Not many teenagers produce a play about being pen pals with a prisoner, but then, not many teenagers are party to such a correspondence in the first place. Miranda July was, and she produced her play at 16. It was “the first thing that I ever experienced that went beyond what I could communicate just in conversation,” says the 31-year-old American director of
Me And You And Everyone We Know, this year’s Camera D’Ór winner at Cannes. “[Afterwards] I felt like I really had to do something more.”

She’s done so much since that we can only offer the abridged version of her epic CV. She’s one of those hyper-hyphenated types, a performance artist-filmmaker-writer-actor-journalist-recording artist whose credits include launching a video chain-letter that became an underground movie distribution network for female filmmakers, featuring at the Whitney Biennale, being feted at Cannes and other film festivals, shooting a video for jangly femme rockers Sleater-Kinney, and being nominated for a National Magazine Award for profiling the inventor of the self-cleaning house.

Of course, no amount of talent or energy could shelter her from the usual sentence of bad jobs that befall anyone with serious artistic intent – she’s dressed as a cow for Halloween functions and popped locks for drivers shut out of their cars. “I consider myself pretty lucky in that I only really worked terrible jobs until I was about 23,”July says. “That has a lot to do with [the fact] I didn’t live in New York.

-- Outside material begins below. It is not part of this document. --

ML-r2SCAN+rVV10 predicts that Al1 O3 P1 (R-3) has an estimated direct band gap deformation potential ∂E_g,dir/∂ln V of 0.13 eV.

ML-DD-RSH-CAM predicts that As vacancy in GaAl4As5 (I-4) (remark: further charges may be stable) has a trap depth E_c − E_t (+1/0) of 1.00 eV.

ML-r2SCAN shifted to the HSE06 gap gives Cr1 H6 Li1 Pb1 (F-43m) an absorption coefficient at 589 nm from direct transitions of 0.0 per μm.

ML-r2SCAN+rVV10 with HSE06 band edges gives the thallium antimony telluride (10-14) [R-3m]/Sr₂In₂O₅(100) [Ima2] interface a conduction band offset of the film with respect to the substrate of -0.83 eV.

I lived in Portland Oregon, which was pretty inexpensive at the time.”

The Pop-A-Lock posting did at least inspire one aspect of her debut feature, namely, the day job endured by her protagonist. Played by July herself, Christine is a frustrated performance artist who shuttles senior citizens around in a taxi. The best thing about her job is the pick-up line she delivers when flashing her business card: “If you ever feel too old to drive, just call this number.”

Me And You And Everyone We Know is a confectionary-hued collage of loosely linked characters. “I felt like I always wanted the movie to be delicious, to not feel hard or difficult,” says July, explaining the palette of light pinks and pastels. Yet the film has its shadows, so while we have Sylvie, the wide-eyed girl who buys household appliances and linens for her hope chest, we also meet two clueless teenage girls who want to demonstrate their sexual prowess with a creepy neighbour, and a young kid who talks dirty on the Internet. July resolves these darker journeys in a gentle way, never delving into the sinister suburban hell that Todd Solondz gleefully created in Happiness.

“There were plenty of reviews that just [described my film as] ‘a child molester’s dream’ or something really horrible,” says the director. Such off-target claims overlook the film’s sweet, sharp charms, such as the affectionate depiction of a goldfish forgotten on the roof of a moving car. In Japan, where goldfish are a “subject of profound beauty”, the response to this life-or-death predicament surprised the writer/director. “People were really crying at that and it was very powerful.”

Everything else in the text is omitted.